Title
Standards development strategies under incomplete information : isn’t the “battle of the sexes” really a revelation game?
Author
Paul A. David, All Souls College, Oxford, Stanford University & MERIT, and Hunter K. Monroe, International Monetary Fund
Date
1/01/2005
(Original Publish Date: 1994)
(Original Publish Date: 1994)
Abstract
This paper addresses what has been the most pervasive theme in the rising chorus of complaints, namely, the causes of the protracted duration of the interval between the assignment of a standards-writing task to one or another of these organization's myriad committees, and the emergence of a set of formally authorized, published recommendations -- if and when the committee deliberations do eventuate in a set of recommendations approved by the organization. The approach taken here is analytical, and aims to extend previous efforts to gain theoretical insights into the determinants of the performance of standards committees by modelling the strategy choices of participants in "anticipatory standardization" committees, and examining the equilibrium outcomes of such behavioral decisions in various economic and institutional settings.
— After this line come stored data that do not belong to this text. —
Simulation summary

[r2SCAN+rVV10] Cl6InPuRb2 [P21/c]: Pu–Cl nearest-neighbor distance = 2.70 Å, In–Cl nearest-neighbor distance = 3.07 Å, Rb–Cl nearest-neighbor distance = 3.23 Å
[HSE06] Co3SnTe5 [P2/m]: computed bandgap = 0.00 eV
[r²SCAN] ZrCrP [I4/mmm]: Cr–P nearest-neighbor distance = 2.50 Å, Zr–P nearest-neighbor distance = 2.70 Å
[r²SCAN] C4NSc8 [R-3m]: d ln μ/d ln V of the magnetic moment μ = 0.22, bulk modulus B = 110 GPa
First-principles data

1. alpha-quartz silicon dioxide (No. 154), interstitial iron diffusion, path: the lowest for long-range travel along one line, charge +1: DFT (PBEsol) (remark: not checked against measurements) migration energy 0.14 eV, migration volume (positive if pressure raises the barrier) -4.5 Å^3
2. formation of HI* and OH* from H$_2$O* and I* on the Si-terminated (011) facet of PtSi (unit cell with b < a < c): optB88-vdW//rev-vdW-DF2 (remark: not checked against measurements) reaction energy with each species adsorbed separately 0.29 eV
3. amorphous In-Ga-Zn-O (In:Ga:Zn = 1:3:6), O atom (bonded to 1 In, 1 Ga and 2 Zn; 2.89 Å from the defect) at an O vacancy holding two H (charge +2; as one H on metal and a hydroxyl; the missing O was bonded to 1 Ga and 3 Zn; nearest metals Ga at 1.8 Å, Zn at 2.1 Å, Zn at 2.3 Å, Zn at 2.8 Å and Zn at 3.3 Å): DFT (r2SCAN) (remark: not checked against measurements; a learned potential made the glass; the structure isn't a minimum in HSE06; without the cell's charged background, about 0.2 eV higher per unit of positive charge; with the core hole its sign may differ) O 1s binding energy shift in the initial-state approximation, relative to the O mean in the pristine film 0.42 eV, defect-induced initial-state shift in the O 1s binding energy of the same atom 0.13 eV
4. Ga impurity at the Σ9 (221)[1$\bar{1}$0] symmetric tilt grain boundary in face-centered cubic Al, solute coverage of one atom per 0.96 nm²: DFT (r2SCAN) (remark: not checked against measurements) surface segregation energy from a substitutional site in bulk Al, solute at its most stable site on either fracture surface (negative if bound) -0.42 eV
5. rhombohedral antimony(III) telluride, Ta$_\text{i}$ defect: r2SCAN+rVV10 nearest-neighbour Ta–Te distance, charge state +3 2.66 Å, nearest-neighbour Ta–Te distance, charge state +2 2.72 Å, nearest-neighbour Ta–Sb distance, charge state 0 2.71 Å, nearest-neighbour Ta–Te distance, charge state -1 2.67 Å
6. clean Ge(100)-p(2×2) surface with asymmetric dimers, Cl atom (bonded to Hf; one of 3 alike) of intact adsorbed HfCl4, surface coverage 0.78 nm⁻²: HSE06 ΔSCF on r2SCAN+rVV10 geometries (remark: not checked against measurements) chemical shift ΔE$_b$ of the chlorine 2p3/2 binding energy relative to chlorine bonded to hafnium in HfCl$_4$ vapour -2.86 eV
7. amorphous In-Ga-Zn-O (In:Ga:Zn = 2:1:2), O atom (bonded to 1 In, 1 Ga and 2 Zn; to 1 In, 1 Ga and 1 Zn without the defect; 3.69 Å from the defect) at interstitial H (charge -1; as a hydroxyl; nearest metals Ga at 2.3 Å, In at 2.4 Å, In at 2.6 Å, Zn at 2.7 Å and In at 2.9 Å): DFT (r2SCAN) (remark: not checked against measurements; a learned potential made the glass; metals trap two of the electrons, and in HSE06 such forms are almost never as stable as charge +1; without the cell's charged background, about 0.2 eV higher per unit of positive charge; with the core hole its sign may differ) O 1s binding energy shift in the initial-state approximation, relative to the O mean in the pristine film -0.27 eV, defect-induced initial-state shift in the O 1s binding energy of the same atom -0.30 eV
8. BaCu (No. 194), at the r2SCAN equilibrium geometry: DFT (PBEsol) (remark: without dispersion, so weakly bound layers or chains may lie too far apart) ρ₀λ product along a (constant mean free path approximation) 31.1 ×10⁻¹⁶ Ω m², (ρ₀λ)_c, constant mean free path 35.4 ×10⁻¹⁶ Ω m², resistivity × mean free path (constant MFP, based on direction-averaged conductivity) 32.4 ×10⁻¹⁶ Ω m²
9. the gas-phase reaction TiCp2(OiPr)2 → TiCp2(OiPr) + OiPr: PBE0-D3(BJ) d$_{reactant}$(Ti-O), leaving ligand 1.844 Å, total Wiberg-Mayer bond order to the dissociating ligand 0.90, relaxed force constant of the breaking bond 232 N/m, Q$_{Bader}$(L), L = leaving ligand, reactant geometry -0.60 e, bond snapping energy (electronic, unrelaxed fragments) 348 kJ/mol
10. amorphous In-Ga-Zn-O (In:Ga:Zn = 2:3:1), O atom (bonded to 3 Ga; 2.93 Å from the defect) at interstitial H (charge -1; as H on metal; nearest metals Ga at 1.8 Å, In at 2.0 Å, Ga at 2.8 Å, Ga at 3.0 Å and Ga at 3.2 Å): HSE06 on r2SCAN geometries (remark: such values missed their lab check; a learned potential made the glass; usually not the lowest form at this charge) ¹⁷O quadrupole coupling C_Q (eQV_zz/h) 6.34 MHz
11. antipolar orthorhombic (Pbca) HfO2 with Zr on 25% of the cation sites, stress-free, one quasi-random Hf24Zr8O64 cell: r2SCAN+rVV10 Bader charge of Zr (average) 2.69 e, Bader charge of Hf (average) 2.73 e, Bader charge of O (average) -1.36 e
12. a-In-Ga-Zn-O (In:Ga:Zn = 1:4:1) containing an H_i defect, 3 sites averaged, 1 In around the site: hybrid DFT (HSE06) (remark: a learned potential made the glass; probably too shallow; leaves out levels buried in the valence band) occupied KS level of H measured from the conduction-band minimum, q = -1 -2.27 eV
13. amorphous InGaZnO4 of low density (5.24 g/cm³), mean spectrum of 8 random O atoms, defect-free, quenched sample 3, 1 eV broadening, energy scale calibrated to ZnO's measured peak: LAK with a full core hole on r2SCAN geometries (remark: such values missed their lab check; a learned potential made the glass) E$_{onset}$ (O K-edge, σ = 0.25 Mb) 531.91 eV, O K-edge XAS centroid (528–548 eV) 538.44 eV, O K-edge XAS peak position (1st of 2 peaks) 533.8 eV, energy of the 2nd of 2 maxima in the oxygen K-edge X-ray absorption spectrum 535.9 eV
14. oxygen vacancy (V_O) close to the interface between amorphous HfO$_2$ and amorphous Al$_2$O$_3$, 0.9 Å into the amorphous Al2O3 from interface 1, total charge +2, reaction: H in the O vacancy + H on a nearby anion → the vacancy + H2: r2SCAN + harmonic transition-state theory (remark: one path at one site in one model; the reactants have a lower arrangement; only H's modes are counted, with one too many at the saddle; no tunnelling; not checked against measurements) forward H/D kinetic isotope effect at 125 °C 1.0, forward H/D kinetic isotope effect at 400 °C 1.0
15. CH4 adsorbed on Cu(111): RPBE//rev-vdW-DF2 (remark: the same calculation in rev-vdW-DF2 missed its lab check) E$_{ads}$ (negative if bound) 0.09 eV
16. gas-phase dissociative electron attachment e⁻ + WO2(NEtMe)2 → WO2(NEtMe)⁻ + NEtMe: PBE0-D3(BJ)//ωB97X-D3(BJ) (remark: not checked against measurements) minimum energy thermochemically required for the reaction at 0 K 2.15 eV
17. amorphous Al$_2$O$_3$ with 7.2 OH per 100 Å² of surface, reaction O-[C4H12NSi]* + MoCp2H2 → O-MoH(C5H5)2* + [C4H12NSi]H (MoCp2H2 = bis(cyclopentadienyl)dihydridomolybdenum) at a full inhibitor layer of bis(dimethylamino)dimethylsilane (bound by SiMe2(NMe2)2 + H* → SiC4H12N* + C2H7N; 1.8 per nm²), 1.11 nm² supercell: optB88-vdW//r2SCAN+rVV10 (remark: not checked against measurements; one patch of a glass that a learned potential made; the slab has a lower form) ΔE$_r$ for forming the adsorbed products from the non-interacting reactants 1.06 eV
18. atomic P overlayer on the Co-Si co-terminated (110) face of CoSi$_2$, surface cell area 1.21 nm²: rev-vdW-DF2 (remark: not checked against measurements; lies above a mixture of thinner and denser layers in rev-vdW-DF2) mean energy of formation per adsorbate from PH$_3$(g) and H$_2$(g) at 7.4 per nm² -0.84 eV
19. gas-phase reaction AlCl2(NHiPr) → AlCl2 + NHiPr: PBE0-D3(BJ) (remark: not checked against measurements) bond dissociation energy at 298 K (as an enthalpy) 400.6 kJ/mol, entropy change of the reaction at 298 K and 1 bar 192 J/(mol K)
20. monoclinic hafnia, As$_\text{O}$ defect, threefold O site, charge -1, As relaxed off the site, no free-carrier scattering, 1e20 defects/cm³, 300 K, relaxation-time approximation: r2SCAN + T-matrix and Boltzmann transport (remark: this method missed its lab check on dopants that give free carriers; the defect's scattering is probably a little low; the host's anharmonic force constants fit less well than usual) frequency below which phonons contribute 50% of κ$_L$ 2.0 THz, phonon MFP at 50% thermal conductivity accumulation 31 nm
21. Sn-O bond breaking by HF$_2$⁻(aq) in SnO$_2$ modeled as a Sn(OH)$_3$-OSn(OH)$_3$ cluster, 3 additional explicit water molecules, 1 M etchant, pathway in which the metal first binds the incoming group: LC-ωPBE-D3(BJ)/SMD//B3LYP-D4 (remark: this method missed its lab check; includes the metal's uptake of water; the metal may hold too few waters; forms with a further bridge, which can be much lower, were left out) free energy of the product complex with respect to the isolated reactants at 25 °C -95.5 kJ/mol
22. m-phase HfO$_2$ (P21/c) with a titanium content of 9.38% of all cations, relaxed lattice parameters and positions (zero stress), one Hf$_{29}$Ti$_3$O$_{64}$ SQS, no configurational averaging: DFT (r2SCAN) (remark: not checked against measurements) minimum pseudocubic lattice parameter 5.087 Å, intermediate pseudocubic lattice constant 5.154 Å, long-axis lattice parameter of the pseudocubic cell 5.284 Å
23. clean RuAl(110), surface Ru atom (bonded to 6 Al and 4 Ru, and to Cl of the adsorbate; 0.1 Å above the adsorbate-free surface's top heavy atom; one of 2 alike) beside intact adsorbed SOCl2, surface coverage 1.00 nm⁻²: r2SCAN+rVV10 (remark: partly dissociated, with a bond stretched by over 18%; at best metastable, as a reacted form is lower) shortest Ru-Al bond distance 2.53 Å, largest bonded Ru–Al distance 2.64 Å, smallest bond length d(Ru–Ru) 2.92 Å, length of the longest ruthenium–ruthenium bond 3.11 Å, d(Ru–Cl_ads) 2.39 Å
24. baddeleyite (zirconium dioxide), V$_\text{Zr}$-V$_\text{O}$, charge -3, spin 1/2, on the O site with 3 Zr at a mean 2.09 Å, about C1 symmetry, nucleus: O with 4 Zr at 2.12 to 2.28 Å, 4.93 Å from the atom with the most spin: hybrid DFT (HSE06) isotropic ¹⁷O hyperfine constant A$_{iso}$ -5.86 MHz, anisotropic part b of the ¹⁷O hyperfine interaction (A∥ = a$_{iso}$ + 2b) -1.08 MHz, Voronoi spin population of the atom 0.009 electrons, s-orbital spin population in the atom's PAW sphere 0.001 electrons, N$_p$↑ − N$_p$↓ in the atom's PAW sphere 0.003 electrons
25. 2H-tungsten diselenide (No. 194), Sn$_\text{Se}$ defect: r2SCAN+rVV10 net atomic charge of Sn from Bader analysis, defect charge state +1 0.56 e, net atomic charge of Sn from Bader analysis, defect charge state -1 0.26 e, net atomic charge of Sn from Bader analysis, defect charge state -2 0.14 e
26. the gas-phase dissociative ionization e⁻ + MoCl(NH2) → Mo(NH2) + Cl⁺ + 2 e⁻: ωB97M-V//ωB97X-D3(BJ) (remark: not checked against measurements; a structure keeps a stray imaginary mode) minimum energy thermochemically required for the reaction at 0 K 17.44 eV
27. cubic boron arsenide, Al$_\text{i}$ defect, each chemical potential set to the energy per atom of the pure element: r2SCAN with HSE06 band edges (remark: a lower state may be missing; not checked against measurements) defect formation energy E^f for a mid-gap Fermi level 6.61 eV, most stable charge state with the Fermi level at midgap 2 e
28. short-circuited Ru/wz-Al$_{0.86}$Sc$_{0.14}$N/Ru heterostructure with all layers (0001)-oriented, 8 cation monolayers, zigzag-chain minority-cation order, hcp Ru epitaxially strained to the film, abrupt interfaces, single-domain state: HSE06 band edges on the r2SCAN+rVV10 line-up (remark: this method missed its lab check) φ$_{Bn}$ at the interface where P points from the electrode into the film 2.23 eV, φ$_{Bn}$ at the interface where P points from the film into the electrode 2.55 eV, hole SBH at the interface on the tail side of the polarization vector 2.60 eV, depth of the valence-band maximum below the electrode Fermi level (P toward the interface) 2.28 eV
29. CF$_3$⁺ formation by elimination of neutral CF$_3$CHOH from gas-phase (CF$_3$)$_2$CHOH⁺, parent molecule: hexafluoroisopropanol: ωB97M-V//ωB97X-D3(BJ) (remark: not checked against measurements) energy change on dissociation at 0 K 1.43 eV
30. amorphous In-Ga-Zn-O (In:Ga:Zn = 1:1:2), O atom (bonded to 2 In, 1 Ga and 1 Zn; 2.78 Å from the defect) at an O vacancy holding one H (charge +1; as H on metal; the missing O was bonded to 1 In, 1 Ga and 2 Zn; nearest metals Zn at 1.6 Å, In at 2.0 Å, Ga at 2.5 Å, Zn at 3.1 Å and Zn at 3.3 Å): HSE06 on r2SCAN geometries (remark: such values missed their lab check; a learned potential made the glass; includes a lasting rearrangement of the glass) ¹⁷O quadrupole coupling C_Q (eQV_zz/h) 3.90 MHz
31. SiH$_3$I* dissociation to SiH$_2$I* + H* on Ni-terminated δ-Ni$_2$Si(100) (cell axes ordered b < a < c): rev-vdW-DF2 (remark: it probably has a faster way to split) TS Si···H distance (bond cleavage) 2.00 Å, transition-state imaginary-mode wavenumber with immobile slab atoms, sign dropped 351 cm^-1, Bader charge on the adsorbate in the transition state (net) 0.03 e, ΔE$_{ZPE}$‡ for the forward reaction -0.03 eV
32. single Ir atom adsorbed on Rh(111) at a biaxial strain of −1.5%: transition-state theory on RPBE with PBEsol's prefactor (remark: not checked against measurements; functionals disagree on its spin) hopping rate per path in the easiest direction at 25 °C 9.8e+08 s⁻¹, hopping rate per path in the easiest direction at 100 °C 4.4e+09 s⁻¹, hopping rate per path in the easiest direction at 250 °C 2.5e+10 s⁻¹, hopping rate per path in the easiest direction at 400 °C 6.4e+10 s⁻¹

Our model of the committee process views anticipatory standards development as involving the exchange of technical information between proponents of alternative system designs that have yet to reach the stage of commercial development, and takes a sponsoring participant's key decision variable to be the time at which it ceases to engage in research and committee deliberations intended to convince the other participant(s) to accept its proposed standard.